## What you are asked to do
Restate word for word the lines of the entries below, starting with the line that holds "F -0.273 0.699 0.909" and ending with the line that holds "Co4Pd3 (C2/m), 6.67%", and no others.
======== Source material ========
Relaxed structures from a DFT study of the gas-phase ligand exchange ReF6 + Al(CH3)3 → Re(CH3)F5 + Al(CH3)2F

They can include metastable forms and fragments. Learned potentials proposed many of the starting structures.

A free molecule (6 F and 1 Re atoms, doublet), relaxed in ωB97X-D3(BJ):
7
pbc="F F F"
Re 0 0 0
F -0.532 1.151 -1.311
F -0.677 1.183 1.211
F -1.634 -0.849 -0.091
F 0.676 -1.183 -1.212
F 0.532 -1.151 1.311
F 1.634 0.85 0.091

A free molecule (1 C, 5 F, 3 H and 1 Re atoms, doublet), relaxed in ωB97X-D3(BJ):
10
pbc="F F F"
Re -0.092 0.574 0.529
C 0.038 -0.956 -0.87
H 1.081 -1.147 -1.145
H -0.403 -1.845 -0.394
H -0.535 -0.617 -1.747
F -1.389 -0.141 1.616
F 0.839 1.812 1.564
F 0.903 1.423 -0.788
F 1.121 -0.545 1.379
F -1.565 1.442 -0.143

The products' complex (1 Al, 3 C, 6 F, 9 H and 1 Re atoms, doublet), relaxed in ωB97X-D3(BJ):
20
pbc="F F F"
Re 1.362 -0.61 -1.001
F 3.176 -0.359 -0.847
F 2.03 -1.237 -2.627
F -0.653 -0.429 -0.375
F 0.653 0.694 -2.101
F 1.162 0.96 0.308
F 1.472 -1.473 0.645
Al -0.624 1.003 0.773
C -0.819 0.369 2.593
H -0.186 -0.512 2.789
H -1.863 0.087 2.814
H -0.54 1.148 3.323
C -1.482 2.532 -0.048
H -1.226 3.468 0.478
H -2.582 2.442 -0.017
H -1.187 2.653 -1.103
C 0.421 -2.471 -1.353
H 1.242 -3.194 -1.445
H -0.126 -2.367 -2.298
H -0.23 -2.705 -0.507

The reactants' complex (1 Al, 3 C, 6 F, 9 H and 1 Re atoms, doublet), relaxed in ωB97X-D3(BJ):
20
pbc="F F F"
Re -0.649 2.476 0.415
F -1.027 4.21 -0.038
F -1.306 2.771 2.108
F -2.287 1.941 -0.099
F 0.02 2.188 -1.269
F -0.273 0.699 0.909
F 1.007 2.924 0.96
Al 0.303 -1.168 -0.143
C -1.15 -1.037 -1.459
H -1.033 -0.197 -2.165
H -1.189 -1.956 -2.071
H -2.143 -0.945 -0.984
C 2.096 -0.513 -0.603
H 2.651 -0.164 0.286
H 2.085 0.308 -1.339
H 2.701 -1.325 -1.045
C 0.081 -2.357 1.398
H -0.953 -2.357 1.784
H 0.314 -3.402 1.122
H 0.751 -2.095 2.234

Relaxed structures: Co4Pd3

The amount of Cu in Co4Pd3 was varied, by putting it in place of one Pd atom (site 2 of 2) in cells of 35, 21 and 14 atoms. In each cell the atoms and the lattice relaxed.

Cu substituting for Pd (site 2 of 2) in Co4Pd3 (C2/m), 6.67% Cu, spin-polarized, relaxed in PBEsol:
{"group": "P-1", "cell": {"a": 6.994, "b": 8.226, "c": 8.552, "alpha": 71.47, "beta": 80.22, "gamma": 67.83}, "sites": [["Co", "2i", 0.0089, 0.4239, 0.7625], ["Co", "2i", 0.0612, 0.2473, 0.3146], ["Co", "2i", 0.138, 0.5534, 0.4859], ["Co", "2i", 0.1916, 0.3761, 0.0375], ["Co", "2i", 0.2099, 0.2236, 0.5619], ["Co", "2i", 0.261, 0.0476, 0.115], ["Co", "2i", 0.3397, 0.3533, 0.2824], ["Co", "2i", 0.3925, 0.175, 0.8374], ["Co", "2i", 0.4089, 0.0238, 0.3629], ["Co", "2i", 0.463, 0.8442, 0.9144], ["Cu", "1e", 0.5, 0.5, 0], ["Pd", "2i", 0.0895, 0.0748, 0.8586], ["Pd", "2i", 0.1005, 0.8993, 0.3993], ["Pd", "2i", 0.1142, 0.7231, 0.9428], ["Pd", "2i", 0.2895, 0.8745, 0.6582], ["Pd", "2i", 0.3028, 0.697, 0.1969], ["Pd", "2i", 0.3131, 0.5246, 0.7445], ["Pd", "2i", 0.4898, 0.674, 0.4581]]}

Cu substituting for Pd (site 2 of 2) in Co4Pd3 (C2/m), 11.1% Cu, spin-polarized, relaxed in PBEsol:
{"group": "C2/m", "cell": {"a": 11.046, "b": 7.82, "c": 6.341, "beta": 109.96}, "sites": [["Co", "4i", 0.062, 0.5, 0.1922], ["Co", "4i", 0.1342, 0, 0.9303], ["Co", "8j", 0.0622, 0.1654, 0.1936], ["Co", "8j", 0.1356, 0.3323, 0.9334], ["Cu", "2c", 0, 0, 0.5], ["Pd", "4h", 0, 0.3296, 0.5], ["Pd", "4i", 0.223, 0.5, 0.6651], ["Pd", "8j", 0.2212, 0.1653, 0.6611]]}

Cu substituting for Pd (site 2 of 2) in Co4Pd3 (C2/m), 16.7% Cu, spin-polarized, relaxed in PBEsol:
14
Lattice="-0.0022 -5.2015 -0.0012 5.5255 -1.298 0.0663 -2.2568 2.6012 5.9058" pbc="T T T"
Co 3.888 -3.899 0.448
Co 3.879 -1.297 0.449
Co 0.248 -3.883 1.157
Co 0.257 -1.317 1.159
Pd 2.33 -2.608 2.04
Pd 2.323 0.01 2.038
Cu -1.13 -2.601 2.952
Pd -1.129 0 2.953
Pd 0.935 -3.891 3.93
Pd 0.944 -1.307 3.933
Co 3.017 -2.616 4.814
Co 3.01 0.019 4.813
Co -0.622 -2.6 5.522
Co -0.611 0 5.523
========
## Output
F -0.273 0.699 0.909
F 1.007 2.924 0.96
Al 0.303 -1.168 -0.143
C -1.15 -1.037 -1.459
H -1.033 -0.197 -2.165
H -1.189 -1.956 -2.071
H -2.143 -0.945 -0.984
C 2.096 -0.513 -0.603
H 2.651 -0.164 0.286
H 2.085 0.308 -1.339
H 2.701 -1.325 -1.045
C 0.081 -2.357 1.398
H -0.953 -2.357 1.784
H 0.314 -3.402 1.122
H 0.751 -2.095 2.234

Relaxed structures: Co4Pd3

The amount of Cu in Co4Pd3 was varied, by putting it in place of one Pd atom (site 2 of 2) in cells of 35, 21 and 14 atoms. In each cell the atoms and the lattice relaxed.

Cu substituting for Pd (site 2 of 2) in Co4Pd3 (C2/m), 6.67% Cu, spin-polarized, relaxed in PBEsol:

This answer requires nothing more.